Stashed away in the loathsome wilderness of the National League for all of his 11 years in the majors, Adam LaRoche has been more or less interchangeable in my consciousness with Nate McLouth, Nuke LaLoosh, Chesty LaRue, The Mighty Boosh, and Lyle Overbay. And yet, he's been plugging away as the typical adequate hitting first baseman we theorize about but never pay to watch. He owns a career .263/.340/.472, 113 wRC+ batting line that he's jumped back and forth across like a metronome.
The Sox are signing up hoping for 2012 and 2014, when LaRoche was 27% better than league average each time, rather than a disappointing 2013 where he scrapped for league-average production and struggled with Gordon Beckham-like mid-season weight and power loss.
But the two most recent LaRoche success stories are fairly disparate. In 2012, as a 32-year-old, he uncorked his best power season, hitting a career-high 33 home runs with a career-high ISO rating. Last year, the power was fine, but LaRoche set a career-high in walks and OBP, swung less than ever, and struck out barely more than he took a free pass (14 BB% vs. 18.4 K%).
It's not an approach revelation that's responsible. The previously linked-to Adam Kilgore profile finds LaRoche as a gruff see-ball, hit-ball type who feigns ignorance of OBP as a concept and has only begrudgingly accepted walks as a non-negative, though undeniably unfulfilling result.
LaRoche credited his success to a reduction of his opening stride in his swing resulting in a corresponding reduction in movement in his head as the ball comes through the zone.

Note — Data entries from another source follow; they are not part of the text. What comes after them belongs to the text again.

Q: What does HSE06+D3 give for PN2Cl5 in P1, no. 1 (remark: doubtful)?
A: The electron band mass is 2.64 m₀.

Task: estimate the SCAN result for CaTlInPbBr6 in R3 (remark: doubtful).
Answer: electron band mass 1.11 m₀

Q: What does PBEsol+D3(BJ) give for chalcopyrite AgAlS2 in I-42d, no. 122 (sheared by +4.5% between the [110] and [001] axes)?
A: The electron band mass is 0.22 m₀.

Task: estimate the r²SCAN result for Ga2Al2PSb3 in C2, no. 5.
Answer: electron band mass 0.18 m₀

Task: estimate the SCAN+rVV10 result for ZrS2 in P6_3mc, no. 186 (-0.5% equibiaxial strain in (0001)) (remark: doubtful: the result may have an error that comes from the set-up or the analysis).
Answer: electron band mass 0.75 m₀

Q: What does r²SCAN give for LaSn2BiO6 in R-3, no. 148?
A: The electron band mass is 0.84 m₀.

Q: What does HSE give for Rb2LiMnH6 in P-3m1, no. 164?
A: The electron band mass is 0.99 m₀.

Task: estimate the rev-vdW-DF2 result for Hf4ZrS6Se4 in P3m1, no. 156.
Answer: electron band mass 0.55 m₀

Task: estimate the HSE result for Cu2SrSe2 in P-3m1, no. 164.
Answer: electron band mass 0.15 m₀

Q: What does GGA-PBEsol give for MgBe3Se4 in P-43m, no. 215?
A: The electron band mass is 0.41 m₀.

Task: estimate the rev-vdW-DF2 result for ZrMo2O8 in P-3m1, no. 164 (uniaxial [1-100] strain of +2%, laterally clamped).
Answer: electron band mass 0.85 m₀

Task: estimate the HISS result for LiLa2FeO6 in R-3, no. 148 (uniaxial [0001] strain of -1.5%) (remark: not the ground state).
Answer: electron band mass 1.54 m₀

Task: estimate the AM05 result for tetragonal rutile SnO2 (-1.5% equibiaxial strain in (100)).
Answer: electron band mass 0.20 m₀
Experiment gives unstrained SnO2 (P42/mnm) an electron mass of 0.3 m_e (density-of-states).

Task: estimate the TASK result for N in P6_3/mmc, no. 194 (remark: doubtful: the differences between the cells may be largely numerical noise or rounding).
Answer: electron band mass 2.89 m₀

Q: What does HLE16 give for HfZrPdS6 in P1, no. 1 (+1% equibiaxial strain in (010)) (remark: doubtful)?
A: The electron band mass is 0.63 m₀.

Q: What does rev-vdW-DF2 give for BiAs7O12 in P1, no. 1?
A: The electron band mass is 1.10 m₀.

Previously, moving his head jangled his view of the ball as it passed through the strike zone, and shortening his stride gives him a better, more consistent view of the ball. LaRoche was commenting on the change mid-season, but it held true enough to give him a resurgent year at an age where his power can expected to be steadily on the downslide. We're in a better place hoping LaRoche can continue to see the ball well and get on base than hoping he can repeat sudden career peaks in power production.
As someone who started baseball blogging in their stupid, stupid 20's, I have already written countless articles about "adjustments" and how they should fundamentally change our conception of a player, only to see a several weeks-long, or even multi-month trend wither into nothing substantial. Adam Dunn was regularly reinventing the wheel after the 2011 season, but all his tweaks were temporary footholds in an otherwise steady roll down the face of a cliff.

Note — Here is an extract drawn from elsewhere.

{"formula": "AlInSb₂", "sg": "R3m", "xc": "B3PW91", "theoretical electronic band gap [eV]": 1.35}
{"formula": "Mo3S5Te", "sg": "P3m1", "xc": "HSE", "theoretical electronic band gap [eV]": 0.00}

crystal  symmetry  functional  calculated least direct gap [eV]  calculated band gap with spin-orbit coupling [eV]
Tl2Ge2O7  P41212  HSE06  2.04  1.91
Cd2Ba3Sb2F4  I4/mmm, No. 139  HSE06  1.08  0.84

Invoking the most terrifying name in the history of free agent left-handed DH solutions is not intentional, but the Sox are again taking another whirl that a historically productive hitter can cling to just enough to get through a few seasons before it all completely erodes away. For LaRoche, the hope is that a newfound ability to glue himself to first base will cancel out all the warning lights that will start flickering elsewhere. It's something to go on, which is better than most have.